Do my parents feel this is the best school for me?
- Justin Ward – My parents (and most others) wanted two things for me during the process: a strong degree and the ability to watch me play high level D-1 lacrosse. Loyola provided both of those things.
Is the size of the school the best fit for me?
- Matt Dusek – This was a huge factor in my decision. This question also goes back to “does the school fit in with my academic ability.” I knew I would not pay attention in big lecture halls, even if they were in major courses. You need to be realistic with yourself, and ask, “can I be responsible enough to take care of my own work without a teacher hassling me?” For me, I was worried I wouldn’t pay attention so I wanted to go a school that had smaller classes (similar to my high school); I wanted classes to generally be around 30 people. Some of my classes were bigger, some of them were smaller.
- Greg Edmonds – This was one of the major factors for me in making my decision. I knew I wanted a school that was small to middle sized (small being 3,000 or more undergrad students and middle sized being around 12,000 to 15,000 undergrad students). I took a few visits to schools that were very large (20,000 + undergrad students) and l began to feel like just another number on campus. I wanted to go somewhere where I would know my professors and they would know me, somewhere where I could go seek academic help or a tutor and know them personally. Also, I knew I wanted a school with smaller lecture halls because sometimes classes with a couple of hundred students just turns into a lecture and PowerPoint presentation rather than a classroom.

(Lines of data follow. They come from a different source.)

Predictions of a model fitted to DFT for known or invented materials (not first-principles results):

Ba5Pt3RhAu3 (P21/c) by ML-DFT (r2SCAN) -> interband ε2 (3 eV) 9.7
Y2RuZnC (P4/mmm) by ML-DFT (r2SCAN) -> interband ε2 (3 eV) 10.4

# Machine-learning estimates for real and hypothetical materials (not calculations)

α-Ti3SiC2(0001) covered by cubic ScPt(111)
functional: ML-r2SCAN+rVV10
shortest nearest-neighbour distance across the interface: 2.52 Å

cubic TaC(100) covered by orthorhombic NiSi(011)
functional: ML-r2SCAN+rVV10
shortest nearest-neighbour distance across the interface: 1.88 Å

trigonal MgCl2(0001) covered by TiO2(101) (I4_1/amd)
functional: ML-r2SCAN+rVV10
shortest nearest-neighbour distance across the interface: 2.99 Å

h-YInO3(10-10) covered by trigonal BaMg2Sb2(0001)
functional: ML-r2SCAN+rVV10
shortest nearest-neighbour distance across the interface: 1.92 Å

orthorhombic SrZnO2(001) covered by TiO2(101) (I4_1/amd)
functional: ML-r2SCAN+rVV10
shortest nearest-neighbour distance across the interface: 1.88 Å

monoclinic Sr2B2O5(001) covered by cubic ZnSe(111)A
functional: ML-r2SCAN+rVV10
shortest nearest-neighbour distance across the interface: 1.97 Å

P4/nmm BiOF(001) on Fd-3m MgIn2S4(100)
functional: ML-r2SCAN+rVV10
shortest nearest-neighbour distance across the interface: 2.13 Å

hexagonal CdSe(11-20) covered by cubic GeTe(100)
functional: ML-r2SCAN+rVV10
shortest nearest-neighbour distance across the interface: 2.70 Å

rhombohedral InGaZnO4(11-20) covered by tetragonal BaS3(001)
functional: ML-r2SCAN+rVV10
shortest nearest-neighbour distance across the interface: 2.35 Å

orthorhombic Ag3PS4(010) covered by tetragonal InGaP2(100) [zincblende (110)]
functional: ML-r2SCAN+rVV10
shortest nearest-neighbour distance across the interface: 2.39 Å

orthorhombic NaAlF4(010) covered by tetragonal SnO(001)
functional: ML-r2SCAN+rVV10
shortest nearest-neighbour distance across the interface: 3.27 Å

hexagonal InGaO3(0001) covered by trigonal Tm2O2S(0001)
functional: ML-r2SCAN+rVV10
shortest nearest-neighbour distance across the interface: 1.89 Å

Q: What does ML-r2SCAN give for Ca2O(SO4) in P21/c?
A: The G-modulus is 32 GPa.

Q: What does ML-r2SCAN give for MgAl2ZrN4 in Pc, monoclinic?
A: The G-modulus is 78 GPa.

- Taylor Stothoff– I think this was also a very important factor when choosing the right school for me. I went to a very small high school, and I was used to knowing everyone I saw. Penn State has over 40,000 students, and I thought to myself, “Would I get lost? How would I make friends?” Even though PSU is a huge school, it is easy to make it small. My teammates became my best friends, and in a way, we were like a fraternity. We hung out with each other every day, whether it was at practice, in class, at lunch, or at our house. Being a student-athlete, you are likely to be around other student-athletes too, so I was able to meet other people who were on the football, basketball, track, field hockey, and etc. I was also able to make friends when I lived in the dorms freshman year, and at class, so I was also able to have a range of friends during my time at Penn State.
- Jack Runkel – I went to a very small high school (400 students) so I definitely wanted a small atmosphere and a tight knit community. Loyola is only 3,600 students and definitely has a great community feel.

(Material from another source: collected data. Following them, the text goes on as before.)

Estimates, from a fitted model

For each compound: ML-estimated formation energy [eV/atom]; ML-estimated Debye temperature θ_D [kelvin]; ML-estimated highest zone-center phonon frequency [wavenumbers]; ML-estimated bulk modulus K [GPa]; ML-estimated volume per atom [Å^3]
Sr2PdSi2Se8 is -1.1 207 500 35.3 27
LiLaO2 is -3.1 406 564 101 13.4
Ag2RuO3 (P21/c) is -0.65 244 630 116 12.9
Mg3Ni1.7TiAu0.3 is -0.24 377 368 85 16.8
NaCdCl3 is -1.6 204 256 24.0 24
Zr2As2S9 is -0.9 233 459 22.3 24
MgSb is -0.37 248 243 42.1 27
Ba2Ce2Sm2O9 is -3.6 360 613 105 16.6
LiCd is -0.28 226 290 36.6 18.3
BaTaO2 (R-3m) is -2.3 324 462 142 14.8
ZnB2H8 is -0.03 295 2596 12.9 10.4
Sc2N is -1.5 557 487 123 15.7
PdTe0.276Zr0.644 is -0.80 205 223 135 18.1
Na3GdO3 (#12) is -2.4 412 521 69 14.8
VCl5 (C2/m) is -1.1 170 519 9.8 26
LiH2NSe3 is -0.30 181 2046 13.2 18.2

- Ryan Corrigan – Belmont Abbey is a very small school. The total number of undergrad attendees is about 1,000. I personally really liked the size of the school, I felt like I knew everyone on the campus. When you go to a big school, I think it’s easy to get lost in the numbers. Because the school is smaller our classes only had 25-35 people, this was beneficial for me because I each of my teachers knew me by name when I walked up and asked them a question.
- Justin Ward – As a high school student, most of my classes were about 25 students or less. I felt that I learned best in this environment because I could engage with both my teachers as well as my students. I was a student who needed to have access to my teacher in order to master the material at hand. I knew that I needed to be in a similar setting during my college years. Loyola afforded me the same classroom environment. In my four years at Loyola, I only had one class that had over 30 students in it. Other than that all other classes were small (roughly 25 students) which allowed me to get to know my professors and classmates.